Look Ma, No CDN!
At the time of writing, this website has no CDN. And it works fine! If you’re in the UK (where the website is hosted), the Time to First Byte (TTFB) is likely within 40ms—pretty impressive for a site running on a single £8/month VPS that’s shared with about four other services.
When you look at real-world metrics from users distributed across the globe, the story is much the same: it’s fine.
In fact, if you look at my blog articles rather than my homepage—which receives much more English-speaking, American/European traffic—performance looks even better:
Despite our almost-reflexive desire to put everything, including the cat’s blog, behind Cloudflare, we don’t need to. Real-world metrics show that even for a global audience, performance is acceptable. When you look just at your audience, it’s great.

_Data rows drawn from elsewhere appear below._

Calculated properties

* Hg2SeS (C2/m): DFT (r2SCAN) (remark: without LO-TO splitting) highest optical phonon frequency at Γ 317 cm-1
* tetragonal ordered W0.5Mo0.5Pt2 (P4/mmm, #123), uniaxially strained by +2.4% along [001], zero transverse strain: hybrid DFT (HSE06) calculated band gap E_g 0.00 eV
* MgZrZn (P4/nmm), +2.4% biaxial strain in the (001) plane: HSE12s N(E) within ~0.2 eV of E_F 0.614 states/eV per atom, direction-averaged in-plane stress σ_ip (positive for tension) -0.485 GPa
* Al2S3 (Cc): DFT-PBEsol highest zone-center phonon frequency of the computed cell 497.2 cm-1
* cubic W-Mo compound WMo2 (Fd-3m, #227), cell parameters taken from WCr2: DFT (r2SCAN) calculated band gap E_g 0.00 eV
* monoclinic ordered Bi2Te2Se0.5S0.5 (P2/m, #10): LDA (VWN) calculated minimum direct band gap 0.227 eV
* ZrPd2In (Fm-3m): MS-B86bl calculated band gap E_g 0.00 eV [expt.: band gap 0 eV (Heusler, a metal, no gap)]
* trigonal Pt-Rh compound PtRh2 (P-3m1, #164): MACE-MPA-0 (machine-learned potential) mean atomic volume 14.6 A^3/atom
* monoclinic Mg2V2O7 (magnesium pyrovanadate) (C2/m, #12): r2SCAN-L calculated band gap E_g 2.60 eV
* Cu2SnTe3 (Imm2), +1.6% biaxial strain in the (001) plane, other dimensions held: hybrid DFT (HSE06) (remark: doubtful) calculated minimum direct band gap 0.231 eV
* monoclinic BaSrBiSbO6 (Cm, #8): DFT-PBEsol harmonic average of the effective mass of holes over crystal directions 0.987 m_e, highest zone-center phonon frequency of the computed cell 650.6 cm-1
* Na2YScSe3S (Pm): hybrid DFT (HSE06) mean atomic volume 23.6 A^3/atom
* orthorhombic ordered Cd0.5Zn0.5Te (Pmm2, #25), (001) in-plane biaxial strain of +2%, no out-of-plane cell relaxation: hybrid DFT (HSE06) calculated band gap E_g 1.59 eV
* wurtzite cadmium oxide: DFT-PBEsol highest zone-center phonon frequency of the computed cell 463.5 cm-1
* hexagonal Zr5VC2N4 (P-6m2, #187): PET-OMAD-S (machine-learned potential) single-crystal elastic constant C44 99.95 GPa, isotropic Poisson ratio (VRH) 0.265, longitudinal sound velocity v_l (polycrystalline) 7.583 km s⁻¹, v_t (polycrystal) 4.290 km s⁻¹, Debye temperature (elastic) 629.6 K
* rhombohedral gold iridium sulfide AuIrS2 (R-3m, #166), uniaxially strained by +2% along [0001], zero transverse strain: RS-DDH calculated band gap E_g 1.58 eV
| Formula | Space group | Case | Method | Remark | Result |
|---|---|---|---|---|---|
| D022 TaNi3 | - | -1.2% biaxial strain in the (100) plane | EAM (force field) | - | strain-induced change in total energy 2.626 meV per atom; mean in-plane stress σ∥ (positive = tensile) -3.027 GPa |
| tetragonal CsMg4PAs2 | P4/mmm, no. 123 | - | vdW-DF3-opt1 | without LO-TO splitting | highest optical phonon frequency at Γ 319 1/cm |
| ScAgSe2 | R3m | +3% uniaxial strain along [0001], other dimensions held | r2SCAN | without LO-TO splitting | highest optical phonon frequency at Γ 275 1/cm |
| rhombohedral MgCd2ZnO4 | R3m, no. 160 | - | r2SCAN | - | atomic volume 14 Å³ per atom |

Computed values

When HfZr₂SiO₈ (space group I4̄) (pressure: 5 GPa) is calculated with PBE (remark: doubtful), the mean electron effective mass is 2.82 electron masses.

When SnGeSSe₃ (space group Pm) ((001)-plane biaxial strain: +0.8%) is calculated with PBE+D3(BJ), the lattice constant a is 6.408 Å, the lattice constant b is 3.714 Å, the lattice constant c is 11.67 Å, the density is 5.504 g/cm³, the mean distance to the nearest neighbour is 2.592 Å and the shortest distance from Ge to its first shell of neighbours is 2.482 Å.

We ran RPBE on Li₃LaBi₂ (space group P3̄m1) and found that its volume is 26 Å³ per atom. Experiment gives it a volume of 24.06 Å³/atom (200 K, diffraction).

When AgInAsCl (space group P3m1) ((0001)-plane biaxial strain: -2%) is calculated with PBEsol (remark: without LO-TO splitting), the highest zone-center phonon frequency is 243 cm⁻¹.

We ran SevenNet-0+D3(BJ) (machine-learned potential) on Mg2Cd2Zn3Te7 (space group R3m) and found that its bulk modulus is 43 GPa.

We ran MACE-MPA-0 (machine-learned potential) on HfZrPdP (space group P21/m) and found that its lowest optical phonon at the zone centre (negative if imaginary) is 76.53 cm⁻¹.

We ran GFN1-xTB (tight binding) on GaAl4As5 (space group R3m) and found that its volume is 22 Å³ per atom.

When WRh₃ (space group P6₃/mmc) is calculated with SevenNet-0 (machine-learned potential), the volume is 15 Å³ per atom. As measured, WRh3 (P63/mmc) has a volume of 14.00 Å³/atom (diffraction).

First-principles data

monoclinic Se5S (space group C2, #5) by r²SCAN -> mass density 4.08 g/cc, energy above the lowest-energy combination of other phases 18 meV/atom, cohesive energy 2.58 eV/atom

compound; case; method; remark; Zn 2p chemical shift in binding energy, referenced to the average of all Zn sites in the defect-free film [eV]
InGaZnO4 quenched into the amorphous state at 270 K ps⁻¹; "Zn atom (with a share of the trapped electrons; neighbours O at 2.00, 2.01, 2.14 and 2.15 Å; nearest metal In at 2.72 Å; 5.16 Å from the defect) at an O vacancy holding one H (charge -1; as H on metal; the missing O was bonded to 2 In and 2 Ga; nearest metals Ga at 2.1 Å, In at 2.4 Å, Ga at 2.4 Å, In at 2.8 Å and In at 3.2 Å)"; LAK ΔSCF on r2SCAN geometries; "not checked against measurements; a learned potential made the glass; it may ionize in a larger cell; metals trap two of the electrons, and in HSE06 such forms are almost never as stable as charge +1; includes a lasting rearrangement of the glass; without the cell's charged background, about 0.2 eV higher per unit of positive charge"; -0.38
Compound & Symmetry & Case & Functional & Remark & Result & experiment \\
\hline
MnRe$_2$O$_8$ & P$\bar{3}$m1, trigonal & +0.5% biaxial strain in the (0001) plane & PBEsol & not the ground state & magnetic moment 0.45 μ_B/atom & - \\
ScCrO$_4$ & I4$_1$/amd, tetragonal & spins ferromagnetic & OFR2 & - & density of states within about 0.4 eV of the Fermi energy 0.362 states/eV per atom; spin polarisation in the vicinity of the Fermi level 97.21 %; largest local magnetic moment (spin contribution) 0.930 μB & - \\
Ti5Pt3Ni2Ge5 & C2 & - & SOGGA & - & atomic volume 16.1 A^3/atom & - \\
SrAg6As2 & P4/mmm & - & HSE06 & - & calculated energy band gap 0.00 eV & - \\
Fe$_3$As & Pm$\bar{3}$n, cubic & - & PBEsol & - & density of states within about 0.2 eV of the Fermi energy 0.663 states/eV per atom; spin polarisation in the vicinity of the Fermi level -32.84 %; modulus of rigidity (Hill average) 82.64 GPa; Young's modulus (Voigt–Reuss–Hill average) 215.6 GPa; elastic stiffness constant C$_{11}$ 363.8 GPa; elastic stiffness constant C$_{12}$ 93.55 GPa & - \\
Sc$_2$CdGeO$_5$ & P3m1, trigonal & - & r2SCAN+rVV10 & - & median photon energy hν for optical transitions 6.370 eV & - \\
C$_4$H$_5$N$_2$O$_3$P & P2$_1$/c, monoclinic & at 3 GPa & LDA & doubtful & orientationally averaged effective hole mass (harmonic average) 2.542 m0 & - \\
NaBrF$_2$ & R$\bar{3}$m, rhombohedral & at 5 GPa & HSE06 & - & calculated direct band gap 2.904 eV; orientationally averaged effective hole mass (harmonic average) 1.005 m0 & - \\
CeIrAl$_4$Ga$_2$ & P4/mmm, tetragonal & +6.75% shear strain between [110] and [001] & rev-vdW-DF2 & doubtful: the run may have ended in a false, metastable or unconverged electronic or spin state & density of states within about 0.2 eV of the Fermi energy 0.707 states/eV per atom & - \\
CdSnSTe & Cm, monoclinic & - & PET-OMat-S (machine-learned potential) & - & bulk modulus B 19 GPa & - \\
Mg2NiAl & P63/mmc & +1.5% uniaxial strain along [1-100] & AM05 & - & calculated energy band gap 0.00 eV & - \\
InGa3AsSb3 & Amm2 & - & HSE06 & - & calculated energy band gap 0.53 eV & - \\
LaCu$_2$BiO$_2$Se$_2$ & P4mm, tetragonal & - & MACE-MPA-0 (machine-learned potential) & - & atomic volume 18.1 A^3/atom & - \\
C$_6$H$_{11}$NO$_5$ & P1, triclinic & - & LDA & - & atomic volume 7.5 A^3/atom & volume = 8.15 Å³/atom (150 K, diffraction) \\
NiCo$_4$ & I4/mmm, tetragonal & - & PBEsol & - & atomic volume 10.4 A^3/atom & - \\
Mn6AlGe & P-6m2 & - & r2SCAN+rVV10 & not the ground state & atomic volume 13.8 A^3/atom & - \\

Chances are that your readers, customers, and clients are in the same part of the world you are.
All that said, putting your website behind a CDN isn’t a bad idea. Using a CDN is a simple way to lower latency across the globe. It’s an excellent way to reduce load on your origin servers through caching—if your headers are properly configured, the vast majority of requests will never reach your servers. On top of all that, it’s perhaps the most effective way to survive the giant DDoS attacks that seem common on the internet.
You don’t have to, though.
Most of the time, a CDN is something you can live without.